Wednesday, June 11, 2008

Tantalizing But Flawed

I would love to know the real scoop on the semiconductor challenges and drama involved in developing a high-end gaming console like Microsoft's Xbox 360. A surprising story originating at DAC, EETimes.com - The truth about last year's Xbox 360 recall dangles some tantalizing clues.

I find the story frustrating and a bit flawed in helping to get to the truth of the matter. The article blames Microsoft's troubles on "bypassing an ASIC vendor to go directly to TSMC". But then it mentions ATI Technologies as a likely ASIC vendor. Huh? ATI, an ASIC vendor?

I would call ATI more of a "contract design house" in this deal. They have considerable graphics IP, and designed the GPU for the Xbox 360. (NVIDIA designed the GPU for the original Xbox.) Perhaps Microsoft decided to take only the design (netlist or GDS2) from ATI, and manage the silicon operations and production ramp themselves. That could be where they went astray. By not contracting with an experienced semiconductor company (like ATI or NVIDIA) to manage all the silicon issues, they exposed themselves to more risk. And maybe that came back to bite them in the form of the product defects exemplified by the "red ring of death" and led to product recalls.

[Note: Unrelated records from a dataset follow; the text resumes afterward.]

Relaxed structures: AlAs

Hydrostatic pressure was applied to AlAs. The atoms and the lattice relaxed at each pressure.

AlAs (F-43m), at 2 GPa, relaxed in PBE+D3 (VASP):
{"group": "F-43m", "cell": {"a": 5.648}, "sites": [["Al", "4a", 0, 0, 0], ["As", "4d", 0.25, 0.25, 0.75]]}

AlAs (F-43m), at 2 GPa, relaxed in LDA (SIESTA):
{"group": "F-43m", "cell": {"a": 5.609}, "sites": [["Al", "4a", 0, 0, 0], ["As", "4d", 0.25, 0.25, 0.75]]}

AlAs (F-43m), at 4 GPa, relaxed in PBE+D3 (VASP):
{"group": "F-43m", "cell": {"a": 5.602}, "sites": [["Al", "4a", 0, 0, 0], ["As", "4d", 0.25, 0.25, 0.75]]}

AlAs (F-43m), at 4 GPa, relaxed in LDA (SIESTA):
{"group": "F-43m", "cell": {"a": 5.565}, "sites": [["Al", "4a", 0, 0, 0], ["As", "4d", 0.25, 0.25, 0.75]]}

AlAs (F-43m), at 6 GPa, relaxed in PBE+D3 (VASP):
{"group": "F-43m", "cell": {"a": 5.561}, "sites": [["Al", "4a", 0, 0, 0], ["As", "4d", 0.25, 0.25, 0.75]]}

AlAs (F-43m), at 6 GPa, relaxed in r2SCAN (VASP):
{"group": "F-43m", "cell": {"a": 5.549}, "sites": [["Al", "4a", 0, 0, 0], ["As", "4d", 0.25, 0.25, 0.75]]}

AlAs (F-43m), at 6 GPa, relaxed in LDA (SIESTA):
{"group": "F-43m", "cell": {"a": 5.526}, "sites": [["Al", "4a", 0, 0, 0], ["As", "4d", 0.25, 0.25, 0.75]]}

Penny wise and pound foolish, Microsoft?

1 comment:

Sandeep said...

I would say they went the netlist way (or even the RTL way). It is about control over the intellectual property that goes inside their boxes.

It is not unlike Apple's purchase of PA and its intention to design its iPhone chips in-house.\, though Apple has considerable chip design expertise, going back to its PowerPC days.

But, even if it did, it isnt as if they suddenly put software engineers to work with HDL, or even that they didnt poach people with fab expertise. I think the story goes deeper than that. In my honest opinion, it would be underestimating the strain that games would put on the 360 chip.